Can form become movement? The hulking, ceramic forms in John Mason’s exhibition, “Crosses, Figures, Spears, Torques” at David Kordansky Gallery in Los Angeles call to mind many of the works of the Merce Cunningham Dance Company. Some tall and some squat, it is the combination of rotated, twisted, and symmetrical slab-formed sculptures that most act to remind me of the of Cunningham dance. There is force being represented and played with in Mason’s large singularities; the forms bend around a central axis, like dancers bodies, they stand united on the plinth in silhouette, and hold a position each differently. In Cunningham dances there was often a period in the dance where many dancers together were performing a different movement, or even a slight variation on a movement. The dancers existed on the stage at different strata, some moving across the ground on all fours, some leaping in the air. Cunningham’s dances, were often performed on a simple floor or stage, and were notably without props or sets. One often watched the dancers perform on a floor only separated from an audience by the few inches of a simple stage or the taped lines on the floor itself.
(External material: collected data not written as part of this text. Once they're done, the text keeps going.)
DFT results

HSE06 gives NaCuO₂ (space group No. 12) a theoretical band gap of 2.52 eV.

r2SCAN+rVV10 predicts that Ta₅MoTe₄ (space group No. 65) has a shear modulus of 35 GPa and a Young's modulus of 89 GPa.

r2SCAN+rVV10 predicts that MgCdS2 (space group Pna21) has a density of 3.52 g/cm³, an energy above competing phases of 25 meV/atom and a cohesive energy of 3.54 eV/atom.

r2SCAN gives SrMgC₄ (space group No. 134) a formation energy of 0.14 eV per atom.

r2SCAN gives RuPdAl₂ (space group No. 51) a shear modulus of 98 GPa and a Young's modulus of 252 GPa.

r2SCANh predicts that Zn₁₆PbGe₈Si₇As₃₂ (space group No. 81) has a theoretical band gap of 1.42 eV.

r2SCAN+rVV10 gives KLi₂NbS₄ (space group No. 121) an electrons' distance to the next band at their edge of 0.12 eV, a holes' least distance to the next band, among the states near their edge of 0.04 eV, a hole mass in the lightest direction of 1.29 mₑ, a hole mass in the heaviest direction of 2.41 mₑ, a distance from the holes' edge to the other spin's of 0.00 eV and a holes' distance to the next band at their edge of 0.06 eV.

r2SCAN+rVV10 gives Zn₂ScTe₄ (space group No. 166) a formation energy of -0.70 eV per atom.

r2SCAN gives ScZrTi₆N₈ (space group No. 225) a bulk modulus of 276 GPa.

r2SCAN gives Mg₂₃HgN₁₆ (001) (space group No. 1) a surface energy of 1.41 J/m².

G0W0@r2SCAN (with r2SCAN's spin-orbit coupling added) gives zircon-type ScAsO₄ a theoretical least direct gap by G0W0 with spin-orbit coupling of 6.92 eV and a theoretical excess of the least direct gap over the band gap by G0W0 with spin-orbit coupling of 0.00 eV.

r2SCAN predicts that ZrV₂N₃ (space group No. 71) has a theoretical band gap of 0.00 eV.

r2SCAN predicts that ilmenite NaSbO3 (space group R-3) has a theoretical band gap of 3.61 eV. When NaSbO3 (R-3) is measured, the band gap is 3.6 eV (ilmenite).

r2SCANh predicts that In₂GaN₃ (space group No. 36) has a volume of 13.9 Å³ per atom.

r2SCAN gives Hf2SbN2 (space group Fddd) a density of 8.73 g/cm³, an energy above competing phases of 97 meV/atom, a cohesive energy of 6.41 eV/atom and a states at Fermi level of 0.15 per eV per atom.

r2SCAN+U gives Mn₄O₇ (space group No. 148) a formation energy of -1.89 eV per atom.

r2SCAN gives CuCo₂InS₄ (space group No. 121) a formation energy of -0.58 eV per atom.

r2SCAN+rVV10 predicts that Ba₂Nb₂O₇ (space group No. 36) has a density of 5.92 g/cm³, an energy above competing phases of 17 meV/atom and a cohesive energy of 6.66 eV/atom.

r2SCAN+rVV10 gives Ca11LaCd10As9Se9 (space group Cm) a formation energy of -1.34 eV per atom.

HSE06+D3 predicts that W₄Sb(N₂)(N₃)₂₃ (space group No. 1) (nonmagnetic calculation) has a theoretical band gap of 0.97 eV.

r2SCAN gives La₄Y₂O₉ (space group No. 12) a density of 6.10 g/cm³, an energy above competing phases of 19 meV/atom and a cohesive energy of 7.02 eV/atom.

r2SCAN+rVV10 predicts that the (010) surface of Na2CdTe2 (space group Ibam) has a surface energy of 0.28 J/m².

r2SCAN predicts that HgGaO₂ (space group No. 12) has a formation energy of -1.37 eV per atom.

r2SCAN gives Fe3Ru2Si3 (space group P63/mcm) a density of 7.36 g/cm³, a cohesive energy of 5.31 eV/atom and a states at Fermi level of 0.452 per eV per atom.

an optimally tuned hybrid (PBE-based) predicts that RbCuHfSeS₂ (space group No. 63) has a tuned share of exact exchange at short range of 31.4 % and a spread of the Wannier function that it's tuned on of 2.68 Å².

r2SCAN predicts that CsPt5InTe2 (space group P4/mmm) has a shear modulus of 25 GPa and a Young's modulus of 65 GPa.

r2SCAN predicts that body-centered cubic Na (110) has a work function of 2.85 eV. In experiments on Na (Im-3m), the work function is 2.75 eV (very pure sample).

HSE06 gives Sr₂(SO₄)₂·H₂O (space group No. 144) a theoretical least direct gap of 7.56 eV.

HSE06 gives BeSiN₂ (space group No. 92) a theoretical band gap of 6.39 eV.

r2SCAN+U predicts that the (10-10) surface of Rb2Ba4Mn5TeO18 (space group P-3m1) (remark: the crystal distorts in a learned potential) has a semilocal ionisation energy of 4.76 eV and a semilocal electron affinity of 1.95 eV.

HSE06 gives Al₂Te₂S (space group No. 20) a theoretical least direct gap of 2.68 eV and a theoretical band gap with spin-orbit coupling of 2.50 eV.

r2SCAN+rVV10 predicts that PdIn₂I₈ (space group No. 12) has a formation energy of -0.47 eV per atom.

In this same way, Mason’s forms are acting simultaneously on each other on this large, single plinth. When approaching the plinth from the right, one stands closest to a tall, straight-edged slab work, glazed with a complicated royal blue with iron undertones, “Vertical Intersection, Blue”. This work stands at the opposite side of the plinth from the shortest work, which is a golden yellow-glazed, bent, and folded work called, “Folded Cross, Yellow-Gold”. These two works appear to have the same total volume, and yet they occupy a different form in space. Their opposite qualities tie them together. “Vertical Intersection Blue” points upward, perpendicular to the plane of the plinth, while “Folded Cross, Yellow-Gold” appears to direct your attention to every other direction, except vertically, and every other work on it’s shared stage. Like the complicated sequences and simultaneity of Cunningham’s dances where some dancers were engaged in plays of force with each other and some were acting in solo moments, “Vertical Intersection Blue” acts as a solitary form and “Folded Cross, Yellow-Gold” appears to be hunched, reflective, and yet social.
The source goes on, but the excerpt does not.